Notice that this game is a variation of super-dense coding. Namely, in super-dense coding we send 1 qubit to recover two classical bits, here we quantumly correlate two classical bits in such a way that if we send one of them another one is recovered with high probability. We are also not violating no-signalling because this game is probabilistic and no-signalling tells us that no deterministic protocol exists.

My attempt so far:

Winning Strategy: Let Alice and Bob agree upon a winning strategy before playing the game. Let the winning strategy be denoted as choice of POVMs on Alice and Bob side as:

\begin{align} &\{A_{x,y}^{a} \otimes \mathbb{I}\} \\ &\{\mathbb{I}\otimes B_{a}^{b}\} \end{align}

The winning proability can then be written as

\begin{align} \omega &= \sum_{x,y,a,b} p(x,y) \langle \Phi^{+} | A_{x,y}^{a} \otimes B_{a}^{b}|\Phi^{+}\rangle \delta_{x,a}\delta_{y,b} + \sum_{x,y,a,b} p(x,y) \langle\Phi^{+}| A_{x,y}^{a} \otimes B_{a}^{b}|\Phi^{+}\rangle \delta_{x,b}\delta_{y,a} \\ &= \sum_{x,y,a,b} p(x,y) \langle\Phi^{+}| A_{x,y}^{a} \otimes B_{a}^{b}|\Phi^{+}\rangle (\delta_{x,a}\delta_{y,b} + \delta_{x,b}\delta_{y,a}) \end{align} where \begin{align} |\Phi^{+}\rangle &= \frac{1}{\sqrt{2}} \sum_{i} |i\rangle \otimes |i\rangle \end{align} and $p(x,y)$ is the probability of sampling questions $x,y$.
Now we can consider that the questions are sampled uniformly and independently, hence $p(x,y) = p(x)p(y) = \frac{1}{2^{2}}$.

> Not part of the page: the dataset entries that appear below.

C (carbon) [Fd$\bar{3}$m], (110) plane strained biaxially by -1.2%; DFT (LDA); strain energy: 6.834 meV per atom; direction-averaged in-plane stress σ$_{ip}$ (positive for tension): -16.37 GPa
Li$_{2}$O (lithium oxide) [P4$_{2}$/mnm], (001) plane strained biaxially by +2%; WC; strain energy: 2.939 meV per atom; direction-averaged in-plane stress σ$_{ip}$ (positive for tension): 2.477 GPa
HgCd$_{2}$Se$_{3}$ [Cc], (001) plane strained biaxially by -1.5%; Stillinger-Weber (force field); strain energy: 4.194 meV per atom; direction-averaged in-plane stress σ$_{ip}$ (positive for tension): -1.641 GPa
Si$_{4}$C$_{3}$Ge [P$\bar{4}$3m], (001) plane strained biaxially by +1.5%; DFT (LDA); strain energy: 5.344 meV per atom; direction-averaged in-plane stress σ$_{ip}$ (positive for tension): 4.610 GPa
GaBP$_{2}$ [P3m1], +3% equibiaxial strain in (0001), other strain components zero; DFT (LDA); strain energy: 22.57 meV per atom; direction-averaged in-plane stress σ$_{ip}$ (positive for tension): 7.405 GPa
K$_{2}$RbH$_{2}$F [I4/mmm], +1.5% equibiaxial strain in (001), other strain components zero; DFT (LDA); strain energy: 1.825 meV per atom; direction-averaged in-plane stress σ$_{ip}$ (positive for tension): 0.939 GPa
Ga$_{2}$Li$_{2}$Se$_{3}$Te [C2], +2% equibiaxial strain in (010), other strain components zero; DFT-r2SCAN; strain energy: 5.106 meV per atom; direction-averaged in-plane stress σ$_{ip}$ (positive for tension): 1.570 GPa
CaIn$_{2}$O$_{4}$ (calcium indate) [Cmcm], +1.5% equibiaxial strain in (100), other strain components zero; DFT-PBEsol; strain energy: 6.117 meV per atom; direction-averaged in-plane stress σ$_{ip}$ (positive for tension): 5.022 GPa
SnSrK$_{2}$Te$_{4}$ [I$\bar{4}$2m], under uniaxial strain of -0.75% in the [100] direction; DFT (LDA); strain energy: 0.225 meV per atom; σ (uniaxial, tension positive): -0.265 GPa
Zr3AgZn2 [P4/mmm], +0.8% biaxial strain in the (001) plane; PET-MAD-S 1.6 (machine-learned potential); strain energy: 0.207 meV per atom; direction-averaged in-plane stress σ$_{ip}$ (positive for tension): 0.200 GPa
Al$_{4}$CdAs$_{4}$S [R3m], (0001) plane strained biaxially by -0.75%; DFT-r2SCAN; strain energy: 1.361 meV per atom; direction-averaged in-plane stress σ$_{ip}$ (positive for tension): -1.206 GPa
Mg$_{3}$BN$_{3}$ (magnesium boron nitride) [P4/mmm], (001) plane strained biaxially by +1.5%; DFT (LDA); strain energy: 4.402 meV per atom; direction-averaged in-plane stress σ$_{ip}$ (positive for tension): 4.044 GPa
MgO (magnesium oxide) [P3m1], strained +3.6% in shear between [1$\bar{1}$00] and [11$\bar{2}$0]; AM05; strain energy: 2.021 meV per atom; shear stress: 1.430 GPa
Fe$_{3}$Cd$_{2}$Si [R$\bar{3}$m], (0001) plane strained biaxially by +1.6%; mBEEF (remark: doubtful); strain energy: 3.869 meV per atom
Ga$_{5}$P$_{4}$Sb [Imm2], (100) plane strained biaxially by +1%; DFT (LDA); strain energy: 2.303 meV per atom; direction-averaged in-plane stress σ$_{ip}$ (positive for tension): 1.739 GPa
ZnGeN$_{2}$ (zinc germanium nitride) [I$\bar{4}$2d], (001) plane strained biaxially by -0.5%; DFT-r2SCAN; strain energy: 0.477 meV per atom; direction-averaged in-plane stress σ$_{ip}$ (positive for tension): -1.226 GPa
GaAlSSe2 [Cc], -1.5% biaxial strain in the (001) plane; DFT (LDA); strain energy: 3.420 meV per atom; direction-averaged in-plane stress σ$_{ip}$ (positive for tension): -1.573 GPa
L12 Pd$_{3}$Ti, [111] axis strained by +3%, remaining dimensions unchanged; DFT-r2SCAN; strain energy: 13.50 meV per atom; σ (uniaxial, tension positive): 9.374 GPa
BaCaBeSb2 [Cmc21], +1.6% biaxial strain in the (100) plane, other dimensions held; PET-OMat-S (machine-learned potential); strain energy: 3.715 meV per atom; direction-averaged in-plane stress σ$_{ip}$ (positive for tension): 1.200 GPa
Cu$_{2}$NiSc$_{3}$ [Cmmm], (001) plane strained biaxially by -3%; DFT-PBEsol (remark: doubtful); strain energy: 13.66 meV per atom
SnGe$_{3}$Si$_{6}$ [R3m], (0001) plane strained biaxially by +1.2%; DFT (LDA); strain energy: 3.345 meV per atom; direction-averaged in-plane stress σ$_{ip}$ (positive for tension): 2.040 GPa
ZrAg$_{2}$KCsS$_{4}$ [P2], (010) plane strained biaxially by -1.2%; DFT-PBEsol; strain energy: 1.482 meV per atom; direction-averaged in-plane stress σ$_{ip}$ (positive for tension): -0.755 GPa
wurtzite boron arsenide, under uniaxial strain of -4.5% in the [0001] direction; DFT-PBEsol; strain energy: 35.15 meV per atom; σ (uniaxial, tension positive): -18.89 GPa
AlGaSb$_{2}$ [R3m], (0001) plane strained biaxially by +1.2%; DFT-r2SCAN; strain energy: 3.103 meV per atom; direction-averaged in-plane stress σ$_{ip}$ (positive for tension): 1.430 GPa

compound; symmetry; system; theory; remark; electron affinity [eV]
ordered In0.5Ga0.5Se0.5Te0.5; #156; two-dimensional (2D) nanosheet, 1-layer; HSE06@PBE; doubtful; 3.42
ordered Ga0.5Al0.5N; -; (11-20)-oriented film, thickness of about 8 Å, with substitution of the outermost Al by Sc; GGA-PBEsol; -; 2.38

Computed values

Within DFT-r2SCAN, B2 CoFe (Pm-3m) is found to have a near-E_F spin polarization of -44.81 % and a max. atomic spin moment m_s of 3.024 μ_B. As measured, it has an ordered moment of 2.9 μB (for Fe, ordered alloy, neutron diffraction and magnetometer).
First-principles data

When a neutral ruthenium vacancy in rhombohedral BiRuO$_3$ (R3c, #161) (supercell size: 30 atoms) is calculated with DFT-PBE (remark: doubtful), the density of states N(E) averaged over approximately E$_F$ ± 0.4 eV is 0.643 states/eV per atom.
When trigonal Nb$_3$C$_2$I (P-3m1, #164) is calculated with DFT-PBE, the density of states N(E) averaged over approximately E$_F$ ± 0.4 eV is 0.470 states/eV per atom.
We ran DFT (LDA) on the (100) face of monoclinic Sc$_2$InN$_3$ (C2/m, #12) (slab thickness = 9.5 Å) and found that its electron affinity (EA) is 4.3 eV.
We ran DFT-r2SCAN on the (110) face of γ-magnesium silver antimonide (slab thickness = 6.9 Å) and found that its vacuum work function is 4.3 eV.
We ran DFT (LDA) on the (11-20) surface of InGa4As5 (R3m) (4.1 Å film) (remark: doubtful: it includes the strain energy of another functional's geometry) and found that its surface energy is 0.6 J m-2.
When orthorhombic barium metatantalate (Pbam, #55) is calculated with SevenNet-l3i5+D3(BJ) (machine-learned potential), the min. optical phonon freq. at Γ (imag. as negative) is 49.08 cm-1.
We ran DFT-PBEsol on a (101) slab of cobalt distannide (about 8 Å thick, with bismuth in place of the outermost tin) and found that its density of states N(E) averaged over approximately E$_F$ ± 0.2 eV is 0.827 states/eV per atom.
We ran DFT-PBEsol on the (110) face of orthorhombic cesium strontium chloride (Cmcm, #63) (slab thickness = 4.1 Å) and found that its electron affinity (EA) is 2.2 eV.
When Ga substituting for Sn (next to 1 Ge and 3 Si) in Sn2GeSi (R3m) (1 in 14) is calculated with DFT-r2SCAN (remark: doubtful: it includes the strain energy of another functional's geometry), the substitution energy is -0.1 eV.
We ran r2SCAN+rVV10 on a phosphorus dopant on an oxygen site (site 2 of 3) in ε-molybdenum(VI) oxide (1 out of 24) (remark: doubtful: the moment doesn't fit the electron count, so bands are partly filled on this k-mesh) and found that its net spin magnetic moment per cell is 0.778 μ_B and its maximum local spin moment is 0.073 μ_B.
When the (100) surface of TaNbP2 (Imm2) (10.0 Å film) is calculated with DFT-PBE, the mean nearest-neighbour distance is 2.483 angstrom, the distance between the top and bottom atomic planes of the slab is 8.465 angstrom and the shortest interatomic distance is 2.395 angstrom.
We ran DFT-PBE on the (11-20) surface of PbCdSTe (R3m) (6.4 Å film) and found that its ionisation energy is 5.1 eV.
We ran DFT (LDA) on the (110) face of rock-salt strontia (Fm-3m, #225) (slab thickness = 7.2 Å) and found that its ionisation energy is 3.5 eV.
When a gallium dopant on a germanium site in rhombohedral Mg$_2$TiGeO$_6$ (R3, #146) (1 out of 4) is calculated with r2SCAN+rVV10 (remark: doubtful: it includes the strain energy of another functional's geometry), the substitution energy is 2.0 eV.
We ran DFT-PBEsol on a neutral tantalum vacancy (site 3 of 3) in tetragonal ZrTa$_7$C$_8$ (I4/mmm, #139) (32-atom supercell, referenced to the pure elements) and found that its formation energy E$_f$ is 5.2 eV.
We ran DFT-PBE on a neutral O vacancy (2-fold site) in Cd3SiO5 (P4/nmm) (36-atom cell) and found that its mean outward NN displacement Δr around the defect is -0.076 angstrom and its maximum change in position of a host atom is 0.442 angstrom.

{"formula": "baddeleyite-type HfO2", "case": "Mg(Hf), charge -2", "xc": "r2SCAN", "distance between Mg and its nearest O neighbour [Å]": 2.02, "Mg–O stretching force constant for the nearest O atom [eV/Å²]": 3.4, "interatomic distance r_Mg–O (2nd nearest O) [Å]": 2.07, "k_stretch(Mg–O) for the 2nd closest O atom to Mg [eV/Å²]": 1.9, "3rd shortest Mg–O interatomic distance [Å]": 2.14, "spring constant for stretching between magnesium and the 3rd closest oxygen atom [eV/Å²]": 0.6}
{"formula": "amorphous InGaZnO4 of low density (4.75 g/cm³)", "case": "In atom (bonded to 5 O; to 6 O without the defect; 3.07 Å from the defect) at an O vacancy (charge 0; the missing O was bonded to 2 In and 1 Ga; nearest metals In at 1.5 Å, Ga at 1.9 Å, Zn at 3.0 Å, In at 3.1 Å and Ga at 3.4 Å)", "xc": "LAK on r2SCAN geometries", "remark": "such values missed their lab check, which had only other elements; a learned potential made the glass; includes a lasting rearrangement of the glass", "¹¹⁵In NQCC (C_Q) [MHz]": 250}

Calculated properties

r2SCAN+D3(BJ) gives NbSiSe in P4/nmm, No. 129 a volume of 18.2 Å³/atom.
HSE12 gives $\mathrm{Pt_{Ti}}$ in TiRuO$_{3}$ in P2$_{1}$/m, No. 11 (1 in 8) a computed gap between filled and empty levels of 1.698 eV, a net spin moment of the cell of 2 μB and a largest spin moment on one atom of 0.675 μB.
PBEsol predicts that substitutional vanadium on the Hf site (next to 3 N) in Hf$_{3}$Zr$_{3}$CN$_{3}$ in Cm, No. 8 (1 in 9) has a substitution energy of 1.18 eV.
r2SCAN+rVV10 gives a (010)-oriented CrMnSb$_{2}$O$_{8}$ surface in Cmmm, No. 65 (9.9 Å film) (remark: not the ground state) an ionization energy of 6.41 eV.
BEEF-vdW gives neutral $\mathrm{V_{Si}}$ in U$_{4}$Re$_{7}$Si$_{6}$ in Im$\bar{3}$m, No. 229 (34-atom cell, from the pure elements) (remark: doubtful: it includes the strain energy of another functional's geometry) a defect formation energy of 3.78 eV.
HSE12 gives the (100) surface of Pd3Au3Cu2 in Immm (3.9 Å film) (remark: doubtful: it includes the strain energy of another functional's geometry) a surface energy of 1.37 J/m2.
HSE06 gives a thin film exposing the (100) face of InBiS$_{2}$ (about 12 Å thick (on the ordered crystal's own axes), with Te for the outermost S) a computed band gap of 0.00 eV.
WC gives a (110)-oriented Cs$_{2}$SrZn$_{2}$Se$_{4}$ surface in C2/m, No. 12 (12.2 Å film) an electron affinity of 2.50 eV.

Now, I would like some hints on how to analytically upper bound or use a SDP approach... Does the winning probability reach a maximum value 1? Does the shared quantum correlations help in this game? For analytical calculations does bounding the average winning probability over many rounds help? Does a multi-qubit version of this game yield better winning probability?